Your instructions -
Retype only the lines at the head of the records, first through the one with "Highest phonon at", exactly as written.

Data for the task -
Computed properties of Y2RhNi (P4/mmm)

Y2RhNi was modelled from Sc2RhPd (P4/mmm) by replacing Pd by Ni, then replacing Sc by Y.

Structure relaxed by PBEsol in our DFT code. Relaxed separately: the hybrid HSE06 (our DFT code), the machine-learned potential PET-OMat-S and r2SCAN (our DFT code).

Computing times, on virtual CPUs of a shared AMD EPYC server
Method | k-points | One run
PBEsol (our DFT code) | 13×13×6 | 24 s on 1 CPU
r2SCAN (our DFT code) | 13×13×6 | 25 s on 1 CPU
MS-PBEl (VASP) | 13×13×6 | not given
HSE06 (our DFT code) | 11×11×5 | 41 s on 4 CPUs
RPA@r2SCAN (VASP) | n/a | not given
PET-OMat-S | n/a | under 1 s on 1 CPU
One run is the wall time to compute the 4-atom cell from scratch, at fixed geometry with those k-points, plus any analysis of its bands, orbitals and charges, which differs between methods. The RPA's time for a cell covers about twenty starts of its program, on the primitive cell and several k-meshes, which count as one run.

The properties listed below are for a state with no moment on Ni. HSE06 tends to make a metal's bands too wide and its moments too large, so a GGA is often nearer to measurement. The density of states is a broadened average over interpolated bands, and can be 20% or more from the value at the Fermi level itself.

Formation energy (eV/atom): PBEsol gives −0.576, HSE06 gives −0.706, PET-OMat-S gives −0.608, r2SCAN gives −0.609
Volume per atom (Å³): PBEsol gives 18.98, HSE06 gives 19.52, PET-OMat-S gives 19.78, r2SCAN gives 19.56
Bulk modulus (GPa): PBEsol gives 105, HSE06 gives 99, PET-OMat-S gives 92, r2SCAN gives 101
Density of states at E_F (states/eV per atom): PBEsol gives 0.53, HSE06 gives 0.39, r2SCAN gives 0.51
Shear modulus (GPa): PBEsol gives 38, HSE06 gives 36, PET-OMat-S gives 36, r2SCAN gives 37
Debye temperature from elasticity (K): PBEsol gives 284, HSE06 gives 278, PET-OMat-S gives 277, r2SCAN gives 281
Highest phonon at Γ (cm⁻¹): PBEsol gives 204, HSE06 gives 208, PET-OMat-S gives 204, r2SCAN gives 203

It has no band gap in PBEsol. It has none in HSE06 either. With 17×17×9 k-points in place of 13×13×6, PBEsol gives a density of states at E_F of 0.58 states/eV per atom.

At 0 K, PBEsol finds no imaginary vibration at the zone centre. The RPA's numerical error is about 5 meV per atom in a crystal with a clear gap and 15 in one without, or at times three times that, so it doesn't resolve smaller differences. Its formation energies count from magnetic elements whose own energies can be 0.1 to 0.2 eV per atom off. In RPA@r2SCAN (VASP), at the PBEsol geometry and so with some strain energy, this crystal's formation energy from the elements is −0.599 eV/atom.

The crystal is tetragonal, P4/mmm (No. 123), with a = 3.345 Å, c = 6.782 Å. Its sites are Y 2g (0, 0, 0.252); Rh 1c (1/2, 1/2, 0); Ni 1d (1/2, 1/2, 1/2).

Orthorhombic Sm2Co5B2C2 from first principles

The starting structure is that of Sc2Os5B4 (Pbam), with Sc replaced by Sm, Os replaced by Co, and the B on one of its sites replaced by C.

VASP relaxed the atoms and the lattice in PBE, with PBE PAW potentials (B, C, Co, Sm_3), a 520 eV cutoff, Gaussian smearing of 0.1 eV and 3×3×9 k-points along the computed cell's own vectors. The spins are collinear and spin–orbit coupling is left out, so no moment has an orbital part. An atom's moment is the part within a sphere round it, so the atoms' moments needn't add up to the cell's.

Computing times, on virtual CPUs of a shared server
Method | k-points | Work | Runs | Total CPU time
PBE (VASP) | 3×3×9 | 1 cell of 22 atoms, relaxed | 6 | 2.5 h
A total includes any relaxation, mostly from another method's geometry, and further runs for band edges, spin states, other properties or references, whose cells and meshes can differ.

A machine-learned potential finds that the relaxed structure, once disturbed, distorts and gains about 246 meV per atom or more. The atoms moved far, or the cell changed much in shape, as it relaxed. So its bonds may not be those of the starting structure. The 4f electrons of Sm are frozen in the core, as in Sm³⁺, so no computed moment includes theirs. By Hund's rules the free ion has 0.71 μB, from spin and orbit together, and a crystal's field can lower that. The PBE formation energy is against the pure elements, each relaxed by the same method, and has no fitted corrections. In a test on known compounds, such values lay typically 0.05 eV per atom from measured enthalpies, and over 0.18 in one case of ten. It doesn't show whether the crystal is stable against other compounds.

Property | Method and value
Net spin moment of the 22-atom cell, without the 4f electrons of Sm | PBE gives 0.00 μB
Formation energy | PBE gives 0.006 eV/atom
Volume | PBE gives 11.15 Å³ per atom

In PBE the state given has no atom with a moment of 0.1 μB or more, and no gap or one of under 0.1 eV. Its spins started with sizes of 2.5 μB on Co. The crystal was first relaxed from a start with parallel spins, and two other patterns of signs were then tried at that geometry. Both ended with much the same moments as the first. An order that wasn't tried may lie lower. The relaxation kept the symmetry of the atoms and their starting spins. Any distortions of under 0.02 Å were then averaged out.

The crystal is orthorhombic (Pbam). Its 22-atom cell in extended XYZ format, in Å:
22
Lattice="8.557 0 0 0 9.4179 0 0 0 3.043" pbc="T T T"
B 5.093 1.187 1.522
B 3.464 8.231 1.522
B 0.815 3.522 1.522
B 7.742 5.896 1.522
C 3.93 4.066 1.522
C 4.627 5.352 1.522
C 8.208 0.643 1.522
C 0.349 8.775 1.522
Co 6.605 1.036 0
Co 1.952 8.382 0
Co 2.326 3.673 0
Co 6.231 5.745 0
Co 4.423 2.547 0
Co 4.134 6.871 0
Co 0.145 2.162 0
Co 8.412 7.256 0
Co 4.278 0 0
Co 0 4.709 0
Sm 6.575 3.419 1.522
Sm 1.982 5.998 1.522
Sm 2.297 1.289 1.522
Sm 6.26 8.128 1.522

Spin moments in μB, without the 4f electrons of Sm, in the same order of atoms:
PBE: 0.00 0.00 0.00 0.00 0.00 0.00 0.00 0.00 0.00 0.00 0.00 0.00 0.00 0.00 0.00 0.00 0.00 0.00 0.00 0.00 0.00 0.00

Response to the task -
Computed properties of Y2RhNi (P4/mmm)

Y2RhNi was modelled from Sc2RhPd (P4/mmm) by replacing Pd by Ni, then replacing Sc by Y.

Structure relaxed by PBEsol in our DFT code. Relaxed separately: the hybrid HSE06 (our DFT code), the machine-learned potential PET-OMat-S and r2SCAN (our DFT code).

Computing times, on virtual CPUs of a shared AMD EPYC server
Method | k-points | One run
PBEsol (our DFT code) | 13×13×6 | 24 s on 1 CPU
r2SCAN (our DFT code) | 13×13×6 | 25 s on 1 CPU
MS-PBEl (VASP) | 13×13×6 | not given
HSE06 (our DFT code) | 11×11×5 | 41 s on 4 CPUs
RPA@r2SCAN (VASP) | n/a | not given
PET-OMat-S | n/a | under 1 s on 1 CPU
One run is the wall time to compute the 4-atom cell from scratch, at fixed geometry with those k-points, plus any analysis of its bands, orbitals and charges, which differs between methods. The RPA's time for a cell covers about twenty starts of its program, on the primitive cell and several k-meshes, which count as one run.

The properties listed below are for a state with no moment on Ni. HSE06 tends to make a metal's bands too wide and its moments too large, so a GGA is often nearer to measurement. The density of states is a broadened average over interpolated bands, and can be 20% or more from the value at the Fermi level itself.

Formation energy (eV/atom): PBEsol gives −0.576, HSE06 gives −0.706, PET-OMat-S gives −0.608, r2SCAN gives −0.609
Volume per atom (Å³): PBEsol gives 18.98, HSE06 gives 19.52, PET-OMat-S gives 19.78, r2SCAN gives 19.56
Bulk modulus (GPa): PBEsol gives 105, HSE06 gives 99, PET-OMat-S gives 92, r2SCAN gives 101
Density of states at E_F (states/eV per atom): PBEsol gives 0.53, HSE06 gives 0.39, r2SCAN gives 0.51
Shear modulus (GPa): PBEsol gives 38, HSE06 gives 36, PET-OMat-S gives 36, r2SCAN gives 37
Debye temperature from elasticity (K): PBEsol gives 284, HSE06 gives 278, PET-OMat-S gives 277, r2SCAN gives 281
Highest phonon at Γ (cm⁻¹): PBEsol gives 204, HSE06 gives 208, PET-OMat-S gives 204, r2SCAN gives 203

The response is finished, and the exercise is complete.